NASA is accelerating plans to set up a nuclear reactor to the Moon by the end of the decade, to power bases there and help America be the first nation to have an energy base powered by 24/7 nuclear power on the Moon and win the “second space race” with Russia and China.
Back in 2020, NASA was planning to build a base and a nuclear power plant on the Moon by 2026 and invited proposals from companies ready to take on the challenge.
The timeline has long lapsed, but NASA isn’t giving up, all the more so that Russia and China have announced on several occasions intentions to put up nuclear reactors on the Moon, too.
Last year, the head of Russia’s space agency Roscosmos said that Russia is considering a nuclear power plant installation on the moon starting between 2033 and 2035.

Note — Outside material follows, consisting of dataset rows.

First-principles data

According to r2SCAN-D4//ωB97X-D3(BJ), the gas-phase abstraction BCl3 + H → BCl2 + HCl has a ΔrH(298 K) of 55.7 kJ/mol.
At the optB88-vdW//PBE0-D3(BJ) level, the gas-phase reaction Al(CH3CH(CH2)CH3)2(N(CH3)2) → Al(CH3CH(CH2)CH3)2 + N(CH3)2 (remark: not checked against measurements) shows a ΔrH(298 K) of 376.5 kJ/mol.
According to r2SCAN-D4//PBE0-D3(BJ), the gas-phase reaction SeHI → Se + HI (remark: not checked against measurements; spin-orbit coupling is treated only roughly) has a ΔH_rxn at 298 K of 196.7 kJ/mol.
According to PBE0-D3(BJ)//ωB97X-D3(BJ), the gas-phase silylation Al(CH3CH(CH3)O)(CH3)2 + Si2H6 → Al(CH3CH(CH3)O)(SiH3)(CH3) + SiH3CH3 (remark: not checked against measurements) has a ΔrH(298 K) of -0.2 kJ/mol.
According to CCSD(T)//PBE0-D3(BJ), the gas-phase reaction CoBr2 + NH3 → CoBr(NH2) + HBr (remark: not checked against measurements; a large T1 diagnostic) has a ΔH_rxn at 298 K of 111.4 kJ/mol.
At the PBE0-D3(BJ)//ωB97X-D3(BJ) level, the gas-phase reaction Hf(CH3O)3Cp + SiH3NHSiH3 → Hf(N(SiH3)2)(CH3O)3 + CpH (second reactant: a molecular model of an imide bridge; surface modeled: silicon nitride) (remark: not checked against measurements) shows a ΔrH(298 K) of 48.4 kJ/mol.
At the r2SCAN-D4//PBE0-D3(BJ) level, the gas-phase reaction MoF5 + SiH4 → MoHF4 + SiH3F (remark: not checked against measurements) shows a ΔH_rxn at 298 K of -13.5 kJ/mol.
At the ωB97M(2)//PBE0-D3(BJ) level, the gas-phase reaction Ru(MeCp)(dmpd) + H2 → Ru(MeCp)H + Hdmpd (dmpd: 2,4-dimethylpentadienyl) (remark: not checked against measurements) shows a ΔH_rxn at 298 K of 307.8 kJ/mol.
At the r2SCAN-D4//PBE0-D3(BJ) level, the gas-phase reaction AlH(CH3)Br → AlH(CH3) + Br (remark: not checked against measurements) shows a ΔrH(298 K) of 432.4 kJ/mol.
According to ωB97M-V//ωB97X-D3(BJ), the gas-phase protolysis RhCl(CO)2 + HN(CH3)2 → Rh(N(CH3)2)(CO)2 + HCl (remark: this method missed its lab check on transition metals' reaction enthalpies) has a ΔrH(298 K) of 73.8 kJ/mol, a ΔrG(100 °C, 1 bar) of 85.0 kJ/mol, a ΔrG(200 °C, 1 bar) of 88.3 kJ/mol, a ΔrG(300 °C, 1 bar) of 91.4 kJ/mol and a ΔrG(400 °C, 1 bar) of 94.4 kJ/mol.
According to optB88-vdW//PBE0-D3(BJ), the gas-phase reaction Cl2 → 2 Cl (remark: not checked against measurements) has a ΔrH(298 K) of 254.9 kJ/mol.
According to ωB97M(2)//PBE0-D3(BJ), the gas-phase reaction Co(acac)(C2H4)2 + H2 → CoH(C2H4)2 + Hacac (acac: acetylacetonato) (remark: not checked against measurements; a ground state's spin is unsure) has a ΔH_rxn at 298 K of 161.9 kJ/mol.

Russia—along with China—is considering the idea of placing a nuclear power plant on the moon over the next decade or so, and the two countries have been working together on a lunar program for nuclear space energy.
“Today we are seriously considering a project—somewhere at the turn of 2033-2035—to deliver and install a power unit on the lunar surface together with our Chinese colleagues,” Yuri Borisov, head of Roscosmos, said in March 2024.
Now NASA wants to beat the Russia-China venture and have a nuclear reactor on the Moon by 2030.
U.S. Transportation Secretary Sean Duffy, who is also the interim NASA administrator, announced this week accelerated plans to have nuclear energy power future bases on the Moon, POLITICO reported first earlier this week.
“We’re in a race to the moon, in a race with China to the moon,” Duffy said during a news conference this week.
“And to have a base on the moon, we need energy.”
It remains to be seen how soon and how feasible such an effort would be, and who will win the space race for setting up 24/7 energy to power future bases on the Moon, and, at some point in the more distant future, on Mars.